* _What you have to do_:
According to the passage on Malaysia's Capital Gains Tax plan, at which firm is Yvonne Beh a partner?

* _Passage provided_:
+--
MALAYSIA’s plan to impose Capital Gains Tax (CGT) on the disposal of unlisted shares from 2024 could affect merger and acquisition (M&A), private equity (PE) and restructuring activities, experts say.

Yvonne Beh, a partner in the tax, trade and wealth management practice at Wong & Partners, tells The Edge: “This will definitely be something that companies will need to look at if they plan to do any disposal of unlisted shares as part of M&A, or even group restructuring or PE deals. But, of course, we don’t know the details yet on things like rates and exemptions. For example, will share transfers in an internal group restructuring be exempted? It will all really depend on how the government crafts the provisions and the ambit and scope of the CGT.”
+--
* _Study material_:
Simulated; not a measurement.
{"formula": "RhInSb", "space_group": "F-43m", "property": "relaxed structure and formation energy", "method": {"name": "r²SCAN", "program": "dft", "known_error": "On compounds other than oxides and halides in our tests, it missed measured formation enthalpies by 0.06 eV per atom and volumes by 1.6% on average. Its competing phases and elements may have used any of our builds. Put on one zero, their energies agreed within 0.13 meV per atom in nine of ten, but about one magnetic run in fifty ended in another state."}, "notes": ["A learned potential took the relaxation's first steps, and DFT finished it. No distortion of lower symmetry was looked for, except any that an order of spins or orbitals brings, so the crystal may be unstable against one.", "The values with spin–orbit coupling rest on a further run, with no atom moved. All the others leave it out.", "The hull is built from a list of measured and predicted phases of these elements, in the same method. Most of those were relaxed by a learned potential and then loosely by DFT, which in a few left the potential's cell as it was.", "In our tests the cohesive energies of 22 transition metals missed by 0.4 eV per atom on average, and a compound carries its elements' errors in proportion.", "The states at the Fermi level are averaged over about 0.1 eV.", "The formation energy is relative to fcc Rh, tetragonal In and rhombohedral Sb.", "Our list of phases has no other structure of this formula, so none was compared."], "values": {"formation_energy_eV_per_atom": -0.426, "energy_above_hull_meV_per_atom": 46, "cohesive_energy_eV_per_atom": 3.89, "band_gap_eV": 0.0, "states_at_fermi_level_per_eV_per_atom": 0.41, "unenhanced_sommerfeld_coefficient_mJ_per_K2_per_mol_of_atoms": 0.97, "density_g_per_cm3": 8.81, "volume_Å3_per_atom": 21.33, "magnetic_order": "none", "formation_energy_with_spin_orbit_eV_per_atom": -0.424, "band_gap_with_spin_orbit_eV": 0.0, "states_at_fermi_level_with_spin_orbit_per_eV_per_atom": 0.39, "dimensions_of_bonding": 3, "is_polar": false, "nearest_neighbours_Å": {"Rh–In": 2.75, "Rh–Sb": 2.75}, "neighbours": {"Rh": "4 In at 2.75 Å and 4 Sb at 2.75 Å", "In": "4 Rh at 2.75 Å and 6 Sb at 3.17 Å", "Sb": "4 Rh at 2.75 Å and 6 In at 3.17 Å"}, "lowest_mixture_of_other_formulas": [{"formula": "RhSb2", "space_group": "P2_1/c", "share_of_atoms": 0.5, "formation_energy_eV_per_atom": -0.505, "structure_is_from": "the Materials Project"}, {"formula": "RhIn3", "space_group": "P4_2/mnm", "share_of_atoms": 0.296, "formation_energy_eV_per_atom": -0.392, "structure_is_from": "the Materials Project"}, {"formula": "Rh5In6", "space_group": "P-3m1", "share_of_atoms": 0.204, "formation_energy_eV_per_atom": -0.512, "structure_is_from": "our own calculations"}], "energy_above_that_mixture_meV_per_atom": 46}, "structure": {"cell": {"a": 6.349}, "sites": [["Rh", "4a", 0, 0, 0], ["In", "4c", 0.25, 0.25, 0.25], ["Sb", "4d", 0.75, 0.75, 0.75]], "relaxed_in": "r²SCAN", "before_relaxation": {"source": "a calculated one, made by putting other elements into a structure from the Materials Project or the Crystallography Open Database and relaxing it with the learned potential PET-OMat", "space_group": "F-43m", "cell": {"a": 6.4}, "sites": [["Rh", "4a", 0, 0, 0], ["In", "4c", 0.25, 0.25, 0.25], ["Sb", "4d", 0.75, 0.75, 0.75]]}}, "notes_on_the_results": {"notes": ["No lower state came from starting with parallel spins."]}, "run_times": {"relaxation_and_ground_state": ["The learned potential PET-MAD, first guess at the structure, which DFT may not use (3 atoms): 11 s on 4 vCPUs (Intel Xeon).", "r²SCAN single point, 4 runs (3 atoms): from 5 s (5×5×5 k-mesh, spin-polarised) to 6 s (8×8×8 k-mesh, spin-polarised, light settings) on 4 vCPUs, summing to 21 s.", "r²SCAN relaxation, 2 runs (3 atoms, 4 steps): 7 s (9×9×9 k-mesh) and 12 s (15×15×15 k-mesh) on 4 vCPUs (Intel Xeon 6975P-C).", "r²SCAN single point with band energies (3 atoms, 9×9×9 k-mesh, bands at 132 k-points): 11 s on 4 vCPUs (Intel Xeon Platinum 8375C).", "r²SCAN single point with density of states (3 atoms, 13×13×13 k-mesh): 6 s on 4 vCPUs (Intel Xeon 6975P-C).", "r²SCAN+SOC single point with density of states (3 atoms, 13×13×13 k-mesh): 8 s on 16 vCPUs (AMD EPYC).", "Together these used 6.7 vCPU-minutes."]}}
+--
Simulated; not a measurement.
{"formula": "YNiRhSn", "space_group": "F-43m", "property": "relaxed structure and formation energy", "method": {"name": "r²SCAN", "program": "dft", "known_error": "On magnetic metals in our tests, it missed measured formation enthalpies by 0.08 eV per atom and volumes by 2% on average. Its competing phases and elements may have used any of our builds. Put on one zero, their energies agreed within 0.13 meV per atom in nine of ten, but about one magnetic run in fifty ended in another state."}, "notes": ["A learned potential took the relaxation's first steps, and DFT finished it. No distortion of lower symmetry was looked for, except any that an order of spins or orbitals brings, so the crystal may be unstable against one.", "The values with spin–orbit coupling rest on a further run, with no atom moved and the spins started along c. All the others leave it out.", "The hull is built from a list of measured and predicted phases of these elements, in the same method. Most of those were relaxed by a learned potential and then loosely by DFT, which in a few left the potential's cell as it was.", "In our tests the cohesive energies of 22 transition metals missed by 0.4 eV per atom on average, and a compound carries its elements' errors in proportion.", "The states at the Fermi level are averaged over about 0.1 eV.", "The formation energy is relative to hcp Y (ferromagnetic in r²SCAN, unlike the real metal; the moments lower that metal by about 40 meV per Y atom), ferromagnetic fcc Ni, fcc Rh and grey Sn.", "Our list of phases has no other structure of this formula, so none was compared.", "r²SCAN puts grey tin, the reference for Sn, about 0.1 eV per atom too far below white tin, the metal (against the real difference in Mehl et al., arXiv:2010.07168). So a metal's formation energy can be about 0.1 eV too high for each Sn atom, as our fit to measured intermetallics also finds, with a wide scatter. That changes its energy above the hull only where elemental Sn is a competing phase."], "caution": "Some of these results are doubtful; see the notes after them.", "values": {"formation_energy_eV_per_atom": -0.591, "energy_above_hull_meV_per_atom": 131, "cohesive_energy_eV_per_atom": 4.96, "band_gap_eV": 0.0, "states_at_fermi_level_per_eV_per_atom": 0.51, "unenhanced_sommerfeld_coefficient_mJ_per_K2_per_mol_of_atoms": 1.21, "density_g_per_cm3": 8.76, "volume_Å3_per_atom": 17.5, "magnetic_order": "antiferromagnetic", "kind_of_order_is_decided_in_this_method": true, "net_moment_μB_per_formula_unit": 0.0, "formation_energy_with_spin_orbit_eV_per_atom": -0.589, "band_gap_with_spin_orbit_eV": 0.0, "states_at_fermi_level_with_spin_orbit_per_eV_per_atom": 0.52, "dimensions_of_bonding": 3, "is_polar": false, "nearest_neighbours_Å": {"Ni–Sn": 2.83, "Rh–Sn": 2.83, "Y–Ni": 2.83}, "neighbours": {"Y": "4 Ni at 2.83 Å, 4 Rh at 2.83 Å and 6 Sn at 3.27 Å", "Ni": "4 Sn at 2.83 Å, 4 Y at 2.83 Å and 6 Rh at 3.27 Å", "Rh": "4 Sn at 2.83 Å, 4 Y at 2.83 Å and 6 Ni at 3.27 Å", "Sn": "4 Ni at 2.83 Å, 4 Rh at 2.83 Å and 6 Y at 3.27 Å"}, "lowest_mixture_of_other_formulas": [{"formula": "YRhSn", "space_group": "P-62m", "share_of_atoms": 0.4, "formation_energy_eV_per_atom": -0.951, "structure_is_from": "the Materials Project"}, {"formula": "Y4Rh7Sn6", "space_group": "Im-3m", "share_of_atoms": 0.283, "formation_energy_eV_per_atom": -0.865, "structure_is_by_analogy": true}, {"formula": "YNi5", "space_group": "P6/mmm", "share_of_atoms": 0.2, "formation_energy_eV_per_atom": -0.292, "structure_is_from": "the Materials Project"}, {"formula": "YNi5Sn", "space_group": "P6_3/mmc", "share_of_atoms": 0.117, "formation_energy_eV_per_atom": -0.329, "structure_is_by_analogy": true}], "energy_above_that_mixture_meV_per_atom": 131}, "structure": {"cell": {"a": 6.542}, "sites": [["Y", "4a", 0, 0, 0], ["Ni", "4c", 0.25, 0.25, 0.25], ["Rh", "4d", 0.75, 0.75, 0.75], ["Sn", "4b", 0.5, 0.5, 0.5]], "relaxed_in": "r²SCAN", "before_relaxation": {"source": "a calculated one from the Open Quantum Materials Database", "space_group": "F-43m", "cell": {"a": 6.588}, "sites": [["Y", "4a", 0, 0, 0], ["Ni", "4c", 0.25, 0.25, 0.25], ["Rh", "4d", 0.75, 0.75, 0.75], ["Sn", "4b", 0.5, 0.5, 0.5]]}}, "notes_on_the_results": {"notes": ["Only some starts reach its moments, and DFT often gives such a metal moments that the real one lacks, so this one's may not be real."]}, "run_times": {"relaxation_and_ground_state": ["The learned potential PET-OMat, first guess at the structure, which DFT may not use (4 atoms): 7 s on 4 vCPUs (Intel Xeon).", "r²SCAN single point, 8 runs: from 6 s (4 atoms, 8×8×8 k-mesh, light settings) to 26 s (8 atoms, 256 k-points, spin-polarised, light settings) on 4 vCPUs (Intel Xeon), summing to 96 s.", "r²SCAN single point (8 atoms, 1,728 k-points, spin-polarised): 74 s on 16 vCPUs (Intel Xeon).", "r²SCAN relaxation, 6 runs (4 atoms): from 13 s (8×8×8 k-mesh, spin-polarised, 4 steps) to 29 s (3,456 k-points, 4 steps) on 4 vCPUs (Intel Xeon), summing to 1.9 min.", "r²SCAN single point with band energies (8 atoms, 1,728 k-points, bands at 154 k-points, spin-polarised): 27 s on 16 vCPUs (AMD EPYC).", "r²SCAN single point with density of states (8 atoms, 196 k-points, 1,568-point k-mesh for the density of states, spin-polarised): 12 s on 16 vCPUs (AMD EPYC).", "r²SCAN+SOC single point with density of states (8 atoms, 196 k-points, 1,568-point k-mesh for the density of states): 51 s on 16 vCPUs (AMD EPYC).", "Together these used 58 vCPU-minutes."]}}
+--
* _Answer area_:
Wong & Partners